* What is needed
Using the email about Fuseki and gzip below, answer these questions.
(a) Which keyword does the error log report as out of place?
(b) From which Jena version is support for BZip2 files provided?
(c) What extension do Snappy compressed files have?

* Document section
※ ※ ※

Hi Rob,

seems like Fuseki doesn't handle gzip. I created the file with `tar -cvzf 
tar_test.ttl.gz large_input.ttl` so it should be a standard gzip.
Uploading fails with the following log:

[2018-09-13 11:23:33] Fuseki     ERROR [line: 1, col: 1 ] Out of place: 
[KEYWORD:PaxHeader]
[2018-09-13 11:23:50] Fuseki     INFO  [9] 400 Parse error: [line: 1, col: 1 ] 
Out of place: [KEYWORD:PaxHeader] (16.674 s)

Markus

> Am 13.09.2018 um 11:59 schrieb Rob Vesse <[email protected]>:
> 
> Markus
> 
> Jena in general should transparently recognize and handle files with a .gz 
> extension provided they follow the standard approach of appending this after 
> the normal file extension i.e. .ttl.gz  I checked the Fuseki code and GZipped 
> uploads should be supported
> 
> From Jena 3.8.0 support is also provided for BZip2 files with a .bz2 
> extension and Snappy compressed files with a .sz extension.  Although looking 
> at the Fuseki code not sure this is wired up into Fuseki currently.

※ ※ ※

* Listed entries
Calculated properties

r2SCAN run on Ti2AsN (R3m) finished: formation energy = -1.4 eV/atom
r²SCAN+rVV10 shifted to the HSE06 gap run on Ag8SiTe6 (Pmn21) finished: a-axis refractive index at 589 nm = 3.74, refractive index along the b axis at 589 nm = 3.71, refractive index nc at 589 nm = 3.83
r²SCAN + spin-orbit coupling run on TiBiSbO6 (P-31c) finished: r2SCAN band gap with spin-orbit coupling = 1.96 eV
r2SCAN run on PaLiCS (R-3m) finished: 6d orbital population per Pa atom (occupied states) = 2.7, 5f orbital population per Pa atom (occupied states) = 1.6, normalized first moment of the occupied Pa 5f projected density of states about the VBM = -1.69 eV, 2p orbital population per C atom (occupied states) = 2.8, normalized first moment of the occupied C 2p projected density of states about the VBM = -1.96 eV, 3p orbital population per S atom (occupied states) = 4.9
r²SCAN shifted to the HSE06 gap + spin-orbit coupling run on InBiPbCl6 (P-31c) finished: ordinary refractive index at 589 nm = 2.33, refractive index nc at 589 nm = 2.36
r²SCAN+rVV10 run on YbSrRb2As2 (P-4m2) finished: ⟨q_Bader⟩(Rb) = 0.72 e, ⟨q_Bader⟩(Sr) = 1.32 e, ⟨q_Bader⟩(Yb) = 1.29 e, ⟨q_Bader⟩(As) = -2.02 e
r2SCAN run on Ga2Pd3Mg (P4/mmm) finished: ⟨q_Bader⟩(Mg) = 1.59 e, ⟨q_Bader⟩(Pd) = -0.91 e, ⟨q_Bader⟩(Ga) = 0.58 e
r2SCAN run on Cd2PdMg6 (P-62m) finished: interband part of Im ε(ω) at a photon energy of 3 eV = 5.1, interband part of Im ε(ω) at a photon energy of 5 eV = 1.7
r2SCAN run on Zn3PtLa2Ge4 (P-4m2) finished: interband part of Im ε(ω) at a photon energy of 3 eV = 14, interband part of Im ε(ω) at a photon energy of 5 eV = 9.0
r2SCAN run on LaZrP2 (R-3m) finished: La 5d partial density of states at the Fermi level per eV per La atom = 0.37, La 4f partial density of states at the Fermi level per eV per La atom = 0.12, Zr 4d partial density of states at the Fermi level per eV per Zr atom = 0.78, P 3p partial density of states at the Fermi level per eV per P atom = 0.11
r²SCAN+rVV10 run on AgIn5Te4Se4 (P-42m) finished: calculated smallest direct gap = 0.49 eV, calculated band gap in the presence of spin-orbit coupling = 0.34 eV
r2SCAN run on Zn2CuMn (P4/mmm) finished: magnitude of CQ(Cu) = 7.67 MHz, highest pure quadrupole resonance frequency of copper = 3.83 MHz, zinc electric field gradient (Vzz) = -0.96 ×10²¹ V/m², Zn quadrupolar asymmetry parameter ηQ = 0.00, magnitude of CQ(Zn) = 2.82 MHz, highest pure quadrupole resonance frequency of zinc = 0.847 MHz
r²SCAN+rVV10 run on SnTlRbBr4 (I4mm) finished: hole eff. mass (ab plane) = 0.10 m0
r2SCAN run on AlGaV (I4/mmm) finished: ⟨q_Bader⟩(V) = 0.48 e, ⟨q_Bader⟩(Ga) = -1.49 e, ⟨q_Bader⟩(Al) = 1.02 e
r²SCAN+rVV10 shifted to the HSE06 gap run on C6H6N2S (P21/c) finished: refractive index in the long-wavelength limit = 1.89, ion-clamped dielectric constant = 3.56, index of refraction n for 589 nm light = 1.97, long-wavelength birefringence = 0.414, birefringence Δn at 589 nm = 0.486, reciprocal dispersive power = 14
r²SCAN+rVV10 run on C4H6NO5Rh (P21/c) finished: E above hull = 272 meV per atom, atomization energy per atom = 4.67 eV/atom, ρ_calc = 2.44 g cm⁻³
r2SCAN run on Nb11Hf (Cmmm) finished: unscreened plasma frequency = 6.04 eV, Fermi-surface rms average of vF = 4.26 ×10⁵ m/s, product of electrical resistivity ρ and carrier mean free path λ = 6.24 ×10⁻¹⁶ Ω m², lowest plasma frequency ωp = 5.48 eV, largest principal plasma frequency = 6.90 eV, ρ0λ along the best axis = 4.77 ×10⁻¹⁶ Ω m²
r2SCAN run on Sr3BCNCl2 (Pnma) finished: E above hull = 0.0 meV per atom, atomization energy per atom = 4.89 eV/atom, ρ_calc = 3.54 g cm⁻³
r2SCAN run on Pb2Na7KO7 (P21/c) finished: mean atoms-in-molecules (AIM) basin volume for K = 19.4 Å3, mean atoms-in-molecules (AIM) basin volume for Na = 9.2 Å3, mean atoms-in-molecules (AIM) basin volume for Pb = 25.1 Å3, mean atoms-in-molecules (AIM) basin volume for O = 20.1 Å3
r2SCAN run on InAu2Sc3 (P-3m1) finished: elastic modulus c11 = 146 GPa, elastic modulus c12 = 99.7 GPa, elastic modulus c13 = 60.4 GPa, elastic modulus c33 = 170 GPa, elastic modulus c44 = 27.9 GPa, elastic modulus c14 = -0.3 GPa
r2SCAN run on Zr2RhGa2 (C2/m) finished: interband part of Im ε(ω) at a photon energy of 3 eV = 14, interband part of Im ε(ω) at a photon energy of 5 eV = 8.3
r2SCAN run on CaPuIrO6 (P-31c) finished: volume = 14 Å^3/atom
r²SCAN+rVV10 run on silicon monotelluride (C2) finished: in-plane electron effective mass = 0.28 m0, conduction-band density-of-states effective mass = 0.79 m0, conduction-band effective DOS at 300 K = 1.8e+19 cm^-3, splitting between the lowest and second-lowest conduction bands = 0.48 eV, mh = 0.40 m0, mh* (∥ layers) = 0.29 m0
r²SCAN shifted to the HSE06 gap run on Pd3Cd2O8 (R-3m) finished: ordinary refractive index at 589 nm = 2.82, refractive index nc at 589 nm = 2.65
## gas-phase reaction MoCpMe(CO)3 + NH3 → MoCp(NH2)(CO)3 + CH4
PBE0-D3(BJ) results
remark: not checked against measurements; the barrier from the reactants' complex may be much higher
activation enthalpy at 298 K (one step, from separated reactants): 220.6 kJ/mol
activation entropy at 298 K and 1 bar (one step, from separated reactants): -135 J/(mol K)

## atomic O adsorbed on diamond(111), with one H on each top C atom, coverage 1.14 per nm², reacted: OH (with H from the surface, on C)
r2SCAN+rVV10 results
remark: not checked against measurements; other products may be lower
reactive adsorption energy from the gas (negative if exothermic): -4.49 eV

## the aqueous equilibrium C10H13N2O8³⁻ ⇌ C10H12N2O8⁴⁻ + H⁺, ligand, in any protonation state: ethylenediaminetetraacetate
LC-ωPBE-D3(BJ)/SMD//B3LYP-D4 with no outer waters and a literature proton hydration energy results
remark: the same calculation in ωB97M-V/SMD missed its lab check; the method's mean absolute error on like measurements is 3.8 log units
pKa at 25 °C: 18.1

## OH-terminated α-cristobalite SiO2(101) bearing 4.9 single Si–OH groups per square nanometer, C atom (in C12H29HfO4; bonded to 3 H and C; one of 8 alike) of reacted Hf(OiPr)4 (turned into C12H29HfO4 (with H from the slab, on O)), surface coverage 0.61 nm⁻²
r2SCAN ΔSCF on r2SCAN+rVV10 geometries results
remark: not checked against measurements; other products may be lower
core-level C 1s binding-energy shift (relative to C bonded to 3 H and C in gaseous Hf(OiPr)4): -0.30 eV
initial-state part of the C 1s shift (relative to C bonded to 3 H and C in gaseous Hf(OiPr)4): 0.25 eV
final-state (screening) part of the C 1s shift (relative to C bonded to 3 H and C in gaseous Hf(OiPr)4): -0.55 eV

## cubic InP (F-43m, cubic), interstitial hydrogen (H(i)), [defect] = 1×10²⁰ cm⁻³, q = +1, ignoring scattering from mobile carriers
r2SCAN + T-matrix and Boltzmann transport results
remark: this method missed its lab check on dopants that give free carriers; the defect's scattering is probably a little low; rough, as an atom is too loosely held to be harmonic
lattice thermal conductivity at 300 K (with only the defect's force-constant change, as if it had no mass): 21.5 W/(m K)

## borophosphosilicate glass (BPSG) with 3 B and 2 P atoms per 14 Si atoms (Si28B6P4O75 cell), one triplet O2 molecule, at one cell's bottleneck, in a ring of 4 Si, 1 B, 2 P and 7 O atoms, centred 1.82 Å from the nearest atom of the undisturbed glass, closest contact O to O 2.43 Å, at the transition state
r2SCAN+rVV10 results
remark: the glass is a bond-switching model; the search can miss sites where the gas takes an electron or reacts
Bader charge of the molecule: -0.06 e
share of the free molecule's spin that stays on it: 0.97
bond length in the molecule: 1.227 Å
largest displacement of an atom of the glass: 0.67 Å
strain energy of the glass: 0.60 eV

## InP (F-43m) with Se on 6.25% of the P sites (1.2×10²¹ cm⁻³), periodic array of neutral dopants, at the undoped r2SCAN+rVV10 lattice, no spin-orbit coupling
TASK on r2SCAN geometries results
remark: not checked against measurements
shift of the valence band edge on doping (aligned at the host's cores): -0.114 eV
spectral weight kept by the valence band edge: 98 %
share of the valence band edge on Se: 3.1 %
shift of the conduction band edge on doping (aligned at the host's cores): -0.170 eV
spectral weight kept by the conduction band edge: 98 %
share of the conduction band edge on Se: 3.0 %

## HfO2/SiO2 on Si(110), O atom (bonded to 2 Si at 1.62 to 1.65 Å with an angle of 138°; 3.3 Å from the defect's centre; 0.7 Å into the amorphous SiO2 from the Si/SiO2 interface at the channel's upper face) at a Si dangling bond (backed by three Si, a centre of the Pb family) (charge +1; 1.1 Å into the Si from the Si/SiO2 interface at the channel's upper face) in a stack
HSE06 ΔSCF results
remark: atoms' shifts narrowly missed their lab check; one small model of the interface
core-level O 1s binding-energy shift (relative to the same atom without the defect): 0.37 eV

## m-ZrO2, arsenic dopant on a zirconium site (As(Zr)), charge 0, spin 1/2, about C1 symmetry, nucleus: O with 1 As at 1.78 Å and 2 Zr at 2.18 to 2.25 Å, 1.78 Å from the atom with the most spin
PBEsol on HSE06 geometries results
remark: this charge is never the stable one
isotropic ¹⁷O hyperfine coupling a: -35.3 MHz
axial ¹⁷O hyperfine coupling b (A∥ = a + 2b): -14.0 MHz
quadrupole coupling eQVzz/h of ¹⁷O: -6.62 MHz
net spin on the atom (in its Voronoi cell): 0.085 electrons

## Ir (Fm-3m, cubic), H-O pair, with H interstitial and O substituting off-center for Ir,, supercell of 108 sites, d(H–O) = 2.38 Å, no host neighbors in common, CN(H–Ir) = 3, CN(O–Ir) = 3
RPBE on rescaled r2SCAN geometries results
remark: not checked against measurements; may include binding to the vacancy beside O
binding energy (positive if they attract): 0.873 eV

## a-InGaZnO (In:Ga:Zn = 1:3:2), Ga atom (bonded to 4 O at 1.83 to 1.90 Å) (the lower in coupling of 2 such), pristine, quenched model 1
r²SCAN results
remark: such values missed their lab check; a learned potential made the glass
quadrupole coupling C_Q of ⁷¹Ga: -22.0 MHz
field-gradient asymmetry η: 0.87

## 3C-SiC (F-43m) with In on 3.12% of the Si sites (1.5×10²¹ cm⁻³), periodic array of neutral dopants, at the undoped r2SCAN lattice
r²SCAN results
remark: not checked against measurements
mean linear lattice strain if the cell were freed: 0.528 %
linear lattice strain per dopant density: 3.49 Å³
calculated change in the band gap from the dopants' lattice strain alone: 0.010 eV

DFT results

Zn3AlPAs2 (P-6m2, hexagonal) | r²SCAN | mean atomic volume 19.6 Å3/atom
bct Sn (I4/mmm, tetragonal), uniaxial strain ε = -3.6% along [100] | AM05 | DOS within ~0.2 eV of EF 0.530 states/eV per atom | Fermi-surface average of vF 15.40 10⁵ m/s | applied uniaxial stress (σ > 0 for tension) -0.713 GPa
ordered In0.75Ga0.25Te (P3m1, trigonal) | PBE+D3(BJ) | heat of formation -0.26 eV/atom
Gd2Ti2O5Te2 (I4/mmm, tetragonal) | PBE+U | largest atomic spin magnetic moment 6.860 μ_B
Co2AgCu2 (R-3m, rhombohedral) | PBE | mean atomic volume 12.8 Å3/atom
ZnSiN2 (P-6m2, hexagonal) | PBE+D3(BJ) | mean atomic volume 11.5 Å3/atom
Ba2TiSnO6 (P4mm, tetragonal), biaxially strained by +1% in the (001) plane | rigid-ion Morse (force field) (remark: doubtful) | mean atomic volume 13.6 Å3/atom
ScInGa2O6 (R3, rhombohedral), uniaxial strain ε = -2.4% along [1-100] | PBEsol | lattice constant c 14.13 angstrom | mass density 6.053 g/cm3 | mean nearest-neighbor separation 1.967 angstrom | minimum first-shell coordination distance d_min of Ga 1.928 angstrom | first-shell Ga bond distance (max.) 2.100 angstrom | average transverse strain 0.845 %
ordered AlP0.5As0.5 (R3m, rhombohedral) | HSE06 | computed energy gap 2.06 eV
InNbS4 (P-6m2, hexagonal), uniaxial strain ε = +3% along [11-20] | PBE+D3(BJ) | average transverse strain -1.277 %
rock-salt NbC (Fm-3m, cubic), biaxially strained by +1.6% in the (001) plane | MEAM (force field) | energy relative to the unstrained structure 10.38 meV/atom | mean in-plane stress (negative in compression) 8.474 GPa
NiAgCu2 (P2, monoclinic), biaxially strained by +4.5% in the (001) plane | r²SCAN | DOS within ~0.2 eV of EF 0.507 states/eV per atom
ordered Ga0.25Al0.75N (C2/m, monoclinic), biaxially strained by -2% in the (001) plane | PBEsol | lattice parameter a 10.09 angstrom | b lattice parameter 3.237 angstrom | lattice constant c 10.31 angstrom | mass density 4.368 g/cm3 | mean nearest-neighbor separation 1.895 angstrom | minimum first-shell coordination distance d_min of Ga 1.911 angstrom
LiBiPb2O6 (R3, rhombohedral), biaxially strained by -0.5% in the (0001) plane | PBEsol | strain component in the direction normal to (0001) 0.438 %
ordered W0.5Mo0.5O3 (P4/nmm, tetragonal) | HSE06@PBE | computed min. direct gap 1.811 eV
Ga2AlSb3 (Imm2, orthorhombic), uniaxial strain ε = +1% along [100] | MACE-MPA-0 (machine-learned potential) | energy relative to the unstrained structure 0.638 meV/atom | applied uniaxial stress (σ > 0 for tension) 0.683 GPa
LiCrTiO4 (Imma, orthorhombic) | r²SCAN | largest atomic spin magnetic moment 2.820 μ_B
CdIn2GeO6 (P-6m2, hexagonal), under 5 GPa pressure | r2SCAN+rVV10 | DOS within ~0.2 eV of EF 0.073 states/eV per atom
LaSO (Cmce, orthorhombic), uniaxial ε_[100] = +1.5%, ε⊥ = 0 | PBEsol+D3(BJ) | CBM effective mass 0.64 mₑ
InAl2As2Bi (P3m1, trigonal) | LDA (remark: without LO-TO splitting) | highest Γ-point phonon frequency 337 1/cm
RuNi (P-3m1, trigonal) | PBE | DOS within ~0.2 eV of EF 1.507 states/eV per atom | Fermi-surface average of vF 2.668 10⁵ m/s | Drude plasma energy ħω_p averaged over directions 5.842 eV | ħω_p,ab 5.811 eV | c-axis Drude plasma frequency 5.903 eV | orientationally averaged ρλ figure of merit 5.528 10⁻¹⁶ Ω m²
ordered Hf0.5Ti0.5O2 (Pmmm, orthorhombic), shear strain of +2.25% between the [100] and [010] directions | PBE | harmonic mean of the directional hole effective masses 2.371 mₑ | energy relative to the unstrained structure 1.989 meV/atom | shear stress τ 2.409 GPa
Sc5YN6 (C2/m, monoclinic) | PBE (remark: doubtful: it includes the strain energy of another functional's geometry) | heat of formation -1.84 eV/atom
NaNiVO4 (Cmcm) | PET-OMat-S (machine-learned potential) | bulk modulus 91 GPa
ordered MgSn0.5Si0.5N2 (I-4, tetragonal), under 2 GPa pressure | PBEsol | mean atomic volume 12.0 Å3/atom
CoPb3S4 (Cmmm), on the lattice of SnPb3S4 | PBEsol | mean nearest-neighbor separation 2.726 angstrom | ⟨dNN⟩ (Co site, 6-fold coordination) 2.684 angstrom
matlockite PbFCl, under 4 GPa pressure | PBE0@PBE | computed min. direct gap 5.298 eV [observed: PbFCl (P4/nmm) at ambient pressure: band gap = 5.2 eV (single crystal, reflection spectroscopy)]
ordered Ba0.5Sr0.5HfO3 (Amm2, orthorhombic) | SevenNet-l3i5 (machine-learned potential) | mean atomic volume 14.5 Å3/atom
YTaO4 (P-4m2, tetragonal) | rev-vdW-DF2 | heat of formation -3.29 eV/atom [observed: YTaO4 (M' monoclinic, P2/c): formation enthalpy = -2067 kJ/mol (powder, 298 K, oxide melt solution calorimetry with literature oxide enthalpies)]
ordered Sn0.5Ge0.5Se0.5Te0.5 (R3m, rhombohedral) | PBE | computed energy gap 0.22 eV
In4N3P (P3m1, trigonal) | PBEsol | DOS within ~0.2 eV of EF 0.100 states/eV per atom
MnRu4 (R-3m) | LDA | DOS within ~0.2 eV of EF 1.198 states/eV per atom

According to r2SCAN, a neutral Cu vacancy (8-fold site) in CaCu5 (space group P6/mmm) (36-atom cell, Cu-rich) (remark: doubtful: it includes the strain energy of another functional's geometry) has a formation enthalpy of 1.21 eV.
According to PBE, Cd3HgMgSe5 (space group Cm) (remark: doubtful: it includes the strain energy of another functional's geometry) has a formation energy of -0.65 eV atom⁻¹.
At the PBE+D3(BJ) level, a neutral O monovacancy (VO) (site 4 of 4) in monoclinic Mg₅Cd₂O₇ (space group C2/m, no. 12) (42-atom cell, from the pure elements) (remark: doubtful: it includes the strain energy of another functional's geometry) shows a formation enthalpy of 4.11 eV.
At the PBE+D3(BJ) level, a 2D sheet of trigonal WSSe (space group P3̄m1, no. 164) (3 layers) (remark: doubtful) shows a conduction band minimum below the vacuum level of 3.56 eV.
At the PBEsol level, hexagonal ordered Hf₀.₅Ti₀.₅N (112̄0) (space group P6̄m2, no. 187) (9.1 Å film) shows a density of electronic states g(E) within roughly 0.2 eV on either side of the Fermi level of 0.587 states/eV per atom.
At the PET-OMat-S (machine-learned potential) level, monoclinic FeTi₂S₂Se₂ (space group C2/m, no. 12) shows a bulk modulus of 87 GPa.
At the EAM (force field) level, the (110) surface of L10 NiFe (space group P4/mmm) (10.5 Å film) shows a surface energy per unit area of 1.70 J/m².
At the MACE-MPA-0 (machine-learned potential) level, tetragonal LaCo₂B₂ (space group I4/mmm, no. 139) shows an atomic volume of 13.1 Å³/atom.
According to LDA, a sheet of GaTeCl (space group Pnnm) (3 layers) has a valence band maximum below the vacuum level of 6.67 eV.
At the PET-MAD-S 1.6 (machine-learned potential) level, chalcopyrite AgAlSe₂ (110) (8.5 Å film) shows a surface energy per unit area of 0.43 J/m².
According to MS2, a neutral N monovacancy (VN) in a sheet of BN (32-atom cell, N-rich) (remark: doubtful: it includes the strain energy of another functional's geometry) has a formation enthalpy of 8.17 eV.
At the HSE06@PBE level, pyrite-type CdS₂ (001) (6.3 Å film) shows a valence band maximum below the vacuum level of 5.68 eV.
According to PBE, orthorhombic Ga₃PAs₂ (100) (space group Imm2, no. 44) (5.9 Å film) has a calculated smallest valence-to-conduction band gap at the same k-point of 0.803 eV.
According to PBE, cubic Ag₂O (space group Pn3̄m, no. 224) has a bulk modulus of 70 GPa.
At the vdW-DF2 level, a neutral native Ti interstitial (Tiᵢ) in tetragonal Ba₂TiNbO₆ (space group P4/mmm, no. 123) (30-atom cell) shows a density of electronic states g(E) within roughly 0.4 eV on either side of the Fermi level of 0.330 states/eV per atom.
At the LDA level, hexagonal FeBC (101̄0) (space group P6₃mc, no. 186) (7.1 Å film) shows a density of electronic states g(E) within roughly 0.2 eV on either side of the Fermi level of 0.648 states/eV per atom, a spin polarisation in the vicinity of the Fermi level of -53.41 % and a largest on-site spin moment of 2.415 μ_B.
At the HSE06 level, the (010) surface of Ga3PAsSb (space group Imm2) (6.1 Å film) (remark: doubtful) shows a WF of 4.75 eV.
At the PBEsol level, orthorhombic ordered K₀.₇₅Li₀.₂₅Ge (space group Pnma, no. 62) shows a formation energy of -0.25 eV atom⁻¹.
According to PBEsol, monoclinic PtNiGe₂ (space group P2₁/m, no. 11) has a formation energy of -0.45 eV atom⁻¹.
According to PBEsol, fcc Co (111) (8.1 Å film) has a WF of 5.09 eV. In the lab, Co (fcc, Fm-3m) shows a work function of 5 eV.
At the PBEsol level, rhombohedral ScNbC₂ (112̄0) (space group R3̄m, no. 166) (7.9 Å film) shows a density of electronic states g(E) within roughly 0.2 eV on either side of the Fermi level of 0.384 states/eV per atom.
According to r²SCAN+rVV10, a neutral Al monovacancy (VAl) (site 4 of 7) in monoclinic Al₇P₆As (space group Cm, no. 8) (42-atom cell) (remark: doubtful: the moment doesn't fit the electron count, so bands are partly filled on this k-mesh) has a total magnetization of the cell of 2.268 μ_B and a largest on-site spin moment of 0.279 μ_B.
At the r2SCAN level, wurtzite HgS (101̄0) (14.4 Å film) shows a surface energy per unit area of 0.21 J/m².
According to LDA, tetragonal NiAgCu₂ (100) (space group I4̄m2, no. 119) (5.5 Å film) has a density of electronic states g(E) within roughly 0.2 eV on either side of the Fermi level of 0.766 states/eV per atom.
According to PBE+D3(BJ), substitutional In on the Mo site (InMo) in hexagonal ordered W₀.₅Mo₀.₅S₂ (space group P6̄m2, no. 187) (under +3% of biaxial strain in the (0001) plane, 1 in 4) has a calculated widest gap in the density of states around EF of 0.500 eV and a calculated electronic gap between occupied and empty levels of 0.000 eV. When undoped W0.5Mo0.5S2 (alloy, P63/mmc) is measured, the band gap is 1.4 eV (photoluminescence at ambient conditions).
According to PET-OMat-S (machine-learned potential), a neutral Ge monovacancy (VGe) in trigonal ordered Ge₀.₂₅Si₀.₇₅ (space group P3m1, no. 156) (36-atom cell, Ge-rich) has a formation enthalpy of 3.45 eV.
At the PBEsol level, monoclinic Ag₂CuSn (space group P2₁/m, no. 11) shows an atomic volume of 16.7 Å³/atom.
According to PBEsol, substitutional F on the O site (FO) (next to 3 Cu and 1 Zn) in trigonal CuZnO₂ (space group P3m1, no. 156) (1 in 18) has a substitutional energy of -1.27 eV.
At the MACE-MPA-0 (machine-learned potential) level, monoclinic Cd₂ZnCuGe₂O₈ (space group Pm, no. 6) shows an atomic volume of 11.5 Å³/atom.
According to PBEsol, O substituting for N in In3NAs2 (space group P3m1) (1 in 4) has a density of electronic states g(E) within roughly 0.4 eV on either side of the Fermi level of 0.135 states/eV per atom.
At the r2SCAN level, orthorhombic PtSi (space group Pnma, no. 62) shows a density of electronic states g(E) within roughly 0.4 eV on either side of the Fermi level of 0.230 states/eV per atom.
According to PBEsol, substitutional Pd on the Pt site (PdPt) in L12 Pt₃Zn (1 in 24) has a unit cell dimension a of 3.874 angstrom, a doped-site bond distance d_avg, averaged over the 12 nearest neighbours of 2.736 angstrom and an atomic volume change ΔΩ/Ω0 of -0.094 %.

※ ※ ※

* Result below
(a) PaxHeader
(b) Jena 3.8.0
(c) .sz